She picked "Les Mis."
I was underwhelmed. I read the book back when I was young and immortal and didn't have to worry about dying before I finished it. Since, we've seen it on stage almost as many times as I have fingers and thumbs, and I thought, well, all right, for the One and Only. Bearing it all in good grace, I drove us to the mega-flik-plex snarfing and snarling at the stupid drivers who chose to come out onto my dad-burned highways the same time I wanted to use them, which causes her to pat my hand, which takes a major chunk out of my ability to bear it with good grace.
We get seated ten minutes early and I read the screen which says to turn off my cell phone, which I do but no one else does, which is why they show the message a half million times I guess. Then above the popcorn commercial playing at ten db above the threshold of pain, I hear the rumble of major death and destruction playing in the theater next door. It's got to be the new "Die Hard." My sigh drowned out the popcorn commercial too.
Eventually, they roll the flik, and I gotta tell you, that opening scene grabbed the crap out of my attention. Whoa, right out of the chute, a major monumental visual.
Before I saw that I really only had one movie scene in the category "Majorly Monumental Movie Scene," and that was in "The Heat of the Night" where Sydney gets slapped on the face in the orchid green-house of the white grandfatherly aristocrat dude, and Sydney slaps him back. Man! That is all time, in my humble opinion. In the musical "Les Mis" I have always thought the scene where the priest tells 24601 to take the candle sticks also is monumental, but in a soft, feel in the belly of your soul subtle sort of monumental. That scene came across in the movie about how I stored it in memory from the plays.

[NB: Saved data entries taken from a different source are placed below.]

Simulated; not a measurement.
{"pair": "Sc–Ti", "atomic_numbers": [21, 22], "series": ["Short-range repulsion between Sc and another atom", "Short-range repulsion between Ti and another atom"], "about": "The energy of two neutral atoms as they're pushed together, over that of the separate atoms in the same method. It sets how an ion scatters and slows in plasma etching, sputtering and implantation. Each value is that of the lowest electronic state found with the nuclei at rest. A real collision can be too fast to stay in that state, and can eject electrons, and in a solid the neighbours change the last few eV.", "method": "All-electron calculations in PySCF, spin-unrestricted, with scalar relativity (spin-free X2C), Gaussian nuclei, density fitting and no spin–orbit coupling. The basis is Dyall's uncontracted all-electron triple-zeta one, to which we added even-tempered diffuse functions, and d and f functions in its gaps. It has no counterpoise correction. Of the functionals, r²SCAN is the main one, and only ωB97M-V has a term for dispersion.", "search": "At each distance r²SCAN searched the spins and the numbers of filled σ, π, δ and φ orbitals, in the like double-zeta basis, with real orbitals and the symmetry C2v. It moved one electron at a time, tried the neighbouring distances' configurations and orbitals, and tried opposite spins on the two atoms. The other methods ranked up to twelve of its configurations within 2 eV of its lowest, in that basis. Its own lowest few and each of theirs were then run in the triple-zeta basis, where 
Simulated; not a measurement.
{"formula": "CsCePo2", "space_group": "R-3m", "property": "band gap", "method": {"name": "HSE06, without phonons or spin–orbit coupling", "program": "dft", "known_error": "We have no test on such magnets, and in our tests on 44 magnetic insulators of 3d metals HSE06 missed the measured gap by 0.7 eV on average."}, "notes": ["Whether the gap is direct is judged in the zone of the magnetic cell, which is twice as large as the crystal's primitive cell and folds its bands.", "Spin–orbit coupling, which is left out, may narrow this gap.", "In our tests on 27 insulators with polonium, it took 0.7 eV off the gap in the median, and up to 1.5.", "HSE06 with spin–orbit coupling isn't set up here for magnets.", "The remaining notes are on the crystal's structure and ground state.", "Nearly all the compounds of Po from which the hull is built are copies of like elements' compounds, so a missing competing phase is likelier than usual.", "r²SCAN leaves the 4f electron of trivalent Ce at the Fermi level, which can make an insulator a metal. A partly filled 4f shell has several states in r²SCAN, and a calculation can end in one that is up to 0.1 eV per atom above the lowest.", "r²SCAN+rVV10 can choose the wrong magnetic order, or give one to a crystal that really has none."], "caution": "The crystal's structure or ground state is in some doubt; see the notes after the results.", "values": {"band_gap_eV": 1.95, "gap_type": "indirect", "least_direct_gap_eV": 2.07, "band_gap_with_spin_orbit_eV": null}, "structure": {"cell": {"a": 4.779, "c": 27.061}, "sites": [["Cs", "3a", 0, 0, 0], ["Ce", "3b", 0, 0, 0.5], ["Po", "6c", 0, 0, 0.2332]], "relaxed_in": "r²SCAN+rVV10", "starting_structure": "a guess, made by putting other elements into another crystal's structure, with its cell estimated from like compounds, by learned potentials and a fit to DFT's volumes"}, "ground_state": {"method": "r²SCAN+rVV10", "program": "dft", "energy_above_hull_meV_per_atom": 0, "band_gap_eV": 1.02, "magnetic_order": "antiferromagnetic", "kind_of_order_is_decided_in_this_method": false}, "notes_on_the_results": {"notes": ["The remaining notes are on the crystal's structure and ground state.", "Three compounds that might be among its lowest competing phases, Cs₃Ce₁₁Po₁₈ (structure by analogy, space group C2/m, with 32 atoms in its primitive cell), CsCe₃Po₅ (structure by analogy, space group Pnma, with 36 atoms in its primitive cell) and Ce₁₀Po₁₉ (structure by analogy, space group P4_2/n, with 58 atoms in its primitive cell), went uncalculated, so the energy above the hull may be too low.", "The magnetic order is undecided, since the states that were compared may fill their orbitals differently."]}, "run_times": {"this_property": ["HSE06 single point with band energies (8 atoms, 25 k-points, bands at 6 k-points, spin-polarised): 6.9 min on 16 vCPUs (Intel Xeon)."]}}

and parts from 4. Protons on N, O, S and halogens are free to move, so the names are of the starting forms.", "total_charge": 0, "method": {"search": "A learned potential (OrbMol-v2), with a correction for the solvent that we fitted to DFT, searched at random for the complexes, intermediates and saddles, with protons passing directly or by way of the other molecules. It kept only paths on which the named etchant breaks the named bond, though a water may bind the centre too, and which leave the cluster's other bonds whole. So an attack by another of the molecules, on another bond or on a capping group may be faster. Most of that search ran on a quicker network that we taught to copy the potential, which then refined the lowest. All structures are closed shells, so no path by way of radicals, or of the solid's own electrons and holes, was searched.", "structures_and_vibrations": "B3LYP-D4 in PySCF, in a C-PCM continuum of water with SMD's radii (but at least 2 Å for metals), then converged the lowest candidates, followed each saddle downhill to both its ends by relaxations in short steps, and gave the vibrations, by differences of its forces. Its basis is def2-SVP on H to F, and def2-TZVP on heavier atoms without the main groups' f functions, with diffuse functions on N, chalcogens and halogens. Every structure, vibration and energy here is from DFT or beyond. B3LYP-D4 can misjudge two unlike saddles by 30 kJ/mol against ωB97M-V, so one that it passed over may be lower in that method.", "energies": "Final energies are single points by PySCF, in the def2-TZVPD basis with density fitting, in SMD's continuum of water at 25 °C, with SMD18's radii for Br and I and at least 2 Å for each metal. Elements past Kr have def2's scalar-relativistic core potentials, and there is no other relativity, no spin–orbit coupling and no counterpoise correction. The second continuum is C-PCM, with 1.2 times the van der Waals radii (1.32 Å for H, and at least 2.4 Å for metals) and no surface tensions. The values in a vacuum are on the same structures. There most ions with two or more negative charges don't bind their last 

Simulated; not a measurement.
{"series": "the reactions of one bond (at As97–As100, one of the stack's own As–As bonds) in a stack of Al₂O₃ on As-terminated GaAs(001), by the reagent", "what_changes": "the reagent", "about": "These values are gathered from the members' own records, and the series may have further members that aren't given here. A pair of members is compared in the methods that have both. The methods disagree on it if two put it in opposite orders, each by more than any stated margin, and it's otherwise too close to tell if one is within that margin. Signs are counted likewise. A percentage is null where the mean size is within the margin. Agreement between methods doesn't show that they're right.", "quantities": [{"quantity": "the barrier from the start, in eV", "methods_and_checks": ["Plane-wave PAW DFT, with waves that fade out about a cutoff of 510 eV and end at 561, the one k-point (¼, ¼, ¼) and 0.01 eV of Gaussian smearing. A learned potential proposed each route, and r²SCAN and HSE06 each relaxed its ends and its elastic band. The other hybrids are single points on HSE06's path, and the other functionals on r²SCAN's. Each member has its own lowest route, so the partner atoms can differ, as well as what the series changes. A route has a start and an end. Each is this route's own local minimum, with the reactants or the products side by side, and their lowest form can lie well under it. Against 10 measured activation energies of H₂'s reaction with dangling bonds and of the H's loss, with zero-point terms, HSE06 was 0.35 eV off on average (16% of their size). That missed our marks, but beat predicting no change between like cases. The others' mean misses were: HISS 0.36 eV (17%), r²SCAN 0.39 eV (18%). At the Si and Ge of a channel, its barriers counted from H₂ in the gas were on average 0.33 eV too low (21%), and its energies to free an H atom 0.48 eV too high (18%). Those are all in Si, SiGe, SiC or SiO₂, and no other material's, passivant's or step's energy was checked. On Al₂O₃ on As-terminated GaAs(001): Its faces' As was allowed to bond to the film's metal but not to O, which sets a large dipole. Eight As atoms there are threefold. In HSE06 the film's bands, and probably its defects' levels with them, lie 1.0 eV lower against the channel than on a cation-terminated (001) face, and the barrier for electrons is 0.4 eV in place of 1.4. Measured barriers are nearer the latter."], "members": [{"member": "H₂", "note": "The step is As–As + H₂ → As–H + H–As.", "HSE06": 1.5, "HISS": 1.58, "r²SCAN": 1.39, "r²SCAN+rVV10": 1.38, "RPBE": 1.33}, {"member": "H₂O", "note": "The step is As–As + H₂O → As–OH + H–As. In HSE06 and r²SCAN the program warned that an end may lie above its minimum, which would make the barrier from it too low. In r²SCAN the path passes a well of at least 0.26 eV, so it is more than one step, and only one of its tops was climbed.", "HSE06": 1.91, "HISS": 2.04, "r²SCAN": 1.64, "r²SCAN+rVV10": 1.63, "RPBE": 1.44}], "agreement": {"margin": 0.05, "all methods": {"on_each_member's_sign": {"agree": 2, "disagree": 0}, "on_each_pair's_order": {"agree": 1, "disagree": 0}}, "HISS against HSE06": {"on_each_member's_sign": {"agree": 2, "disagree": 0}, "on_each_pair's_order": {"agree": 1, "disagree": 0}, "mean_difference": 0.105, "mean_absolute_difference_as_percent_of_the_mean_size": 6.2, "mean_absolute_difference_in_changes_between_members_as_percent_of_their_mean_size": 12.2}, "r²SCAN against HSE06": {"on_each_member's_sign": {"agree": 2, "disagree": 0}, "on_each_pair's_order": {"agree": 1, "disagree": 0}, "mean_difference": -0.19, "mean_absolute_difference_as_percent_of_the_mean_size": 11.1, "mean_absolute_difference_in_changes_between_members_as_percent_of_their_mean_size": 39.0}, "r²SCAN+rVV10 against HSE06": {"on_each_member's_sign": {"agree": 2, "disagree": 0}, "on_each_pair's_order": {"agree": 1, "disagree": 0}, "mean_difference": -0.2, "mean_absolute_difference_as_percent_of_the_mean_size": 11.7, "mean_absolute_difference_in_changes_between_members_as_percent_of_their_mean_size": 39.0}, "RPBE against HSE06": {"on_each_member's_sign": {"agree": 2, "disagree": 0}, "on_each_pair's_order": {"agree": 1, "disagree": 0}, "mean_difference": -0.32, "mean_absolute_difference_as_percent_of_the_mean_size": 18.8, "mean_absolute_difference_in_changes_between_members_as_percent_of_their_mean_size": 73.2}}}, {"quantity": "the reverse barrier, in eV", "methods_and_checks": ["Plane-wave PAW DFT, with waves that fade out about a cutoff of 510 eV and end at 561, the one k-point (¼, ¼, ¼) and 0.01 eV of Gaussian smearing. A learned potential proposed each route, and r²SCAN and HSE06 each relaxed its ends and its elastic band. The other hybrids are single points on HSE06's path, and the other functionals on r²SCAN's. Each member has its own lowest route, so the partner atoms can differ, as well as what the series changes. A route has a start and an end. Each is this route's own local minimum, with the reactants or the products side by side, and their lowest form can lie well under it. Against 10 measured activation energies of H₂'s reaction with dangling bonds and of the H's loss, with zero-point terms, HSE06 was 0.35 eV off on average (16% of their size). That missed our marks, but beat predicting no change between like cases. The others' mean misses were: HISS 0.36 eV (17%), r²SCAN 0.39 eV (18%). At the Si and Ge of a channel, its barriers counted from H₂ in the gas were on average 0.33 eV too low (21%), and its energies to free an H atom 0.48 eV too high (18%). Those are all in Si, SiGe, SiC or SiO₂, and no other material's, passivant's or step's energy was checked. On Al₂O₃ on As-terminated GaAs(001): Its faces' As was allowed to bond to the film's metal but not to O, which sets a large dipole. Eight As atoms there are threefold. In HSE06 the film's bands, and probably its defects' levels with them, lie 1.0 eV lower against the channel than on a cation-terminated (001) face, and the barrier for electrons is 0.4 eV in place of 1.4. Measured barriers are nearer the latter."], "members": [{"member": "H₂", "note": "The step is As–As + H₂ → As–H + H–As.", "HSE06": 1.01, "HISS": 1.14, "r²SCAN": 0.94, "r²SCAN+rVV10": 0.91, "RPBE": 0.79}, {"member": "H₂O", "note": "The step is As–As + H₂O → As–OH + H–As. In HSE06 and r²SCAN the program warned that an end may lie above its minimum, which would make the barrier from it too low. In r²SCAN the path passes a well of at least 0.26 eV, so it is more than one step, and only one of its tops was climbed.", "HSE06": 0.58, "HISS": 0.69, "r²SCAN": 0.38, "r²SCAN+rVV10": 0.37, "RPBE": 0.29}], "agreement": {"margin": 0.05, "all methods": {"on_each_member's_sign": {"agree": 2, "disagree": 0}, "on_each_pair's_order": {"agree": 1, "disagree": 0}}, "HISS against HSE06": {"on_each_member's_sign": {"agree": 2, "disagree": 0}, "on_each_pair's_order": {"agree": 1, "disagree": 0}, "mean_difference": 0.12, "mean_absolute_difference_as_percent_of_the_mean_size": 15.1, "mean_absolute_difference_in_changes_between_members_as_percent_of_their_mean_size": 4.7}, "r²SCAN against HSE06": {"on_each_member's_sign": {"agree": 2, "disagree": 0}, "on_each_pair's_order": {"agree": 1, "disagree": 0}, "mean_difference": -0.135, "mean_absolute_difference_as_percent_of_the_mean_size": 17.0, "mean_absolute_difference_in_changes_between_members_as_percent_of_their_mean_size": 30.2}, "r²SCAN+rVV10 against HSE06": {"on_each_member's_sign": {"agree": 2, "disagree": 0}, "on_each_pair's_order": {"agree": 1, "disagree": 0}, "mean_difference": -0.155, "mean_absolute_difference_as_percent_of_the_mean_size": 19.5, "mean_absolute_difference_in_changes_between_members_as_percent_of_their_mean_size": 25.6}, "RPBE against HSE06": {"on_each_member's_sign": {"agree": 2, "disagree": 0}, "on_each_pair's_order": {"agree": 1, "disagree": 0}, "mean_difference": -0.255, "mean_absolute_difference_as_percent_of_the_mean_size": 32.1, "mean_absolute_difference_in_changes_between_members_as_percent_of_their_mean_size": 16.3}}}, {"quantity": "the reaction energy, in eV", "methods_and_checks": ["Plane-wave PAW DFT, with waves that fade out about a cutoff of 510 eV and end at 561, the one k-point (¼, ¼, ¼) and 0.01 eV of Gaussian smearing. A learned potential proposed each route, and r²SCAN and HSE06 each relaxed its ends and its elastic band. The other hybrids are single points on HSE06's path, and the other functionals on r²SCAN's. Each member has its own lowest route, so the partner atoms can differ, as well as what the series changes. A route has a start and an end. Each is this route's own local minimum, with the reactants or the products side by side, and their lowest form can lie well under it. Against 10 measured activation energies of H₂'s reaction with dangling bonds and of the H's loss, with zero-point terms, HSE06 was 0.35 eV off on average (16% of their size). That missed our marks, but beat predicting no change between like cases. The others' mean misses were: HISS 0.36 eV (17%), r²SCAN 0.39 eV (18%). At the Si and Ge of a channel, its barriers counted from H₂ in the gas were on average 0.33 eV too low (21%), and its energies to free an H atom 0.48 eV too high (18%). Those are all in Si, SiGe, SiC or SiO₂, and no other material's, passivant's or step's energy was checked. On Al₂O₃ on As-terminated GaAs(001): Its faces' As was allowed to bond to the film's metal but not to O, which sets a large dipole. Eight As atoms there are threefold. In HSE06 the film's bands, and probably its defects' levels with them, lie 1.0 eV lower against the channel than on a cation-terminated (001) face, and the barrier for electrons is 0.4 eV in place of 1.4. Measured barriers are nearer the latter."], "members": [{"member": "H₂", "note": "The step is As–As + H₂ → As–H + H–As.", "HSE06": 0.48, "HISS": 0.45, "r²SCAN": 0.45, "r²SCAN+rVV10": 0.47, "RPBE": 0.54}, {"member": "H₂O", "note": "The step is As–As + H₂O → As–OH + H–As. In HSE06 and r²SCAN the program warned that an end may lie above its minimum, which would make the barrier from it too low. In r²SCAN the path passes a well of at least 0.26 eV, so it is more than one step, and only one of its tops was climbed.", "HSE06": 1.33, "HISS": 1.35, "r²SCAN": 1.26, "r²SCAN+rVV10": 1.26, "RPBE": 1.16}], "agreement": {"margin": 0.05, "all methods": {"on_each_member's_sign": {"agree": 2, "disagree": 0}, "on_each_pair's_order": {"agree": 1, "disagree": 0}}, "HISS against HSE06": {"on_each_member's_sign": {"agree": 2, "disagree": 0}, "on_each_pair's_order": {"agree": 1, "disagree": 0}, "mean_difference": -0.005, "mean_absolute_difference_as_percent_of_the_mean_size": 2.8, "mean_absolute_difference_in_changes_between_members_as_percent_of_their_mean_size": 5.9}, "r²SCAN against HSE06": {"on_each_member's_sign": {"agree": 2, "disagree": 0}, "on_each_pair's_order": {"agree": 1, "disagree": 0}, "mean_difference": -0.05, "mean_absolute_difference_as_percent_of_the_mean_size": 5.5, "mean_absolute_difference_in_changes_between_members_as_percent_of_their_mean_size": 4.7}, "r²SCAN+rVV10 against HSE06": {"on_each_member's_sign": {"agree": 2, "disagree": 0}, "on_each_pair's_order": {"agree": 1, "disagree": 0}, "mean_difference": -0.04, "mean_absolute_difference_as_percent_of_the_mean_size": 4.4, "mean_absolute_difference_in_changes_between_members_as_percent_of_their_mean_size": 7.1}, "RPBE against HSE06": {"on_each_member's_sign": {"agree": 2, "disagree": 0}, "on_each_pair's_order": {"agree": 1, "disagree": 0}, "mean_difference": -0.055, "mean_absolute_difference_as_percent_of_the_mean_size": 12.7, "mean_absolute_difference_in_changes_between_members_as_percent_of_their_mean_size": 27.1}}}, {"quantity": "the top's height over the separated reactants, with the site neutral, any molecule in the gas and any carrier at the band edge of GaAs, in eV", "methods_and_checks": ["Plane-wave PAW DFT, with waves that fade out about a cutoff of 510 eV and end at 561, the one k-point (¼, ¼, ¼) and 0.01 eV of Gaussian smearing. A learned potential proposed each route, and r²SCAN and HSE06 each relaxed its ends and its elastic band. The other hybrids are single points on HSE06's path, and the other functionals on r²SCAN's. Each member has its own lowest route, so the partner atoms can differ, as well as what the series changes. A route has a start and an end. Each is this route's own local minimum, with the reactants or the products side by side, and their lowest form can lie well under it. Against 10 measured activation energies of H₂'s reaction with dangling bonds and of the H's loss, with zero-point terms, HSE06 was 0.35 eV off on average (16% of their size). That missed our marks, but beat predicting no change between like cases. The others' mean misses were: HISS 0.36 eV (17%), r²SCAN 0.39 eV (18%). At the Si and Ge of a channel, its barriers counted from H₂ in the gas were on average 0.33 eV too low (21%), and its energies to free an H atom 0.48 eV too high (18%). Those are all in Si, SiGe, SiC or SiO₂, and no other material's, passivant's or step's energy was checked. On Al₂O₃ on As-terminated GaAs(001): Its faces' As was allowed to bond to the film's metal but not to O, which sets a large dipole. Eight As atoms there are threefold. In HSE06 the film's bands, and probably its defects' levels with them, lie 1.0 eV lower against the channel than on a cation-terminated (001) face, and the barrier for electrons is 0.4 eV in place of 1.4. Measured barriers are nearer the latter."], "members": [{"member": "H₂", "note": "The step is As–As + H₂ → As–H + H–As.", "HSE06": 1.63, "HISS": 1.67, "r²SCAN": 1.48, "r²SCAN+rVV10": 1.38, "RPBE": 1.78}, {"member": "H₂O", "note": "The step is As–As + H₂O → As–OH + H–As. In HSE06 and r²SCAN the program warned that an end may lie above its minimum, which would make the barrier from it too low. In r²SCAN the path passes a well of at least 0.26 eV, so it is more than one step, and only one of its tops was climbed.", "HSE06": 1.67, "HISS": 1.62, "r²SCAN": 1.19, "r²SCAN+rVV10": 0.97, "RPBE": 2.01}], "agreement": {"margin": 0.05, "all methods": {"on_each_member's_sign": {"agree": 2, "disagree": 0}, "on_each_pair's_order": {"agree": 0, "disagree": 1}}, "HISS against HSE06": {"on_each_member's_sign": {"agree": 2, "disagree": 0}, "on_each_pair's_order": {"agree": 0, "disagree": 0, "too_close_to_tell": 1}, "mean_difference": -0.005, "mean_absolute_difference_as_percent_of_the_mean_size": 2.7, "mean_absolute_difference_in_changes_between_members_as_percent_of_their_mean_size": null}, "r²SCAN against HSE06": {"on_each_member's_sign": {"agree": 2, "disagree": 0}, "on_each_pair's_order": {"agree": 0, "disagree": 0, "too_close_to_tell": 1}, "mean_difference": -0.315, "mean_absolute_difference_as_percent_of_the_mean_size": 19.1, "mean_absolute_difference_in_changes_between_members_as_percent_of_their_mean_size": null}, "r²SCAN+rVV10 against HSE06": {"on_each_member's_sign": {"agree": 2, "disagree": 0}, "on_each_pair's_order": {"agree": 0, "disagree": 0, "too_close_to_tell": 1}, "mean_difference": -0.475, "mean_absolute_difference_as_percent_of_the_mean_size": 28.8, "mean_absolute_difference_in_changes_between_members_as_percent_of_their_mean_size": null}, "RPBE against HSE06": {"on_each_member's_sign": {"agree": 2, "disagree": 0}, "on_each_pair's_order": {"agree": 0, "disagree": 0, "too_close_to_tell": 1}, "mean_difference": 0.245, "mean_absolute_difference_as_percent_of_the_mean_size": 14.8, "mean_absolute_difference_in_changes_between_members_as_percent_of_their_mean_size": null}}}]}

Throughout movie, I was impressed with how vivid the story was with the things a movie can do that a musical can't. Now the "filling up the sausages with this and that" scene, I found myself hankering for the musical version which is limited to the power of suggestion, rather than the visual which could gag a maggot inured by viewing countless autopsy scenes in CSI shows.
My major disappointment was with the "Master of the 'Ouse." Through no fault of the actors, I saw a perfect MOT(silent)H on stage in London. Just perfect and he got stuck in my head. The movie dude didn't have a chance. The only other thing was that in the musical, there are a number of times where on stage, actors sing different songs simultaneously. It comes across just fine on stage in my humble opinion. They goobered that up near the end of the movie where an old dude is singing on a staircase, JVJ is on ground floor singing, and away from him but on the ground floor too, Marius and Cossette are singing. The way they cut visually from singer(s) to singer(s) was klutzed up, still I'm grateful they didn't try a screen-in-screen. Maybe ESPN has that copyrighted.
Anyway, "Les Mis" the movie. Majorly worth it, I don't care what any detractors say. I went through my three pieces of Kleenex, the Squeeze's pocket pack from her purse, and was glad it was winter and I had on a long-sleeved shirt.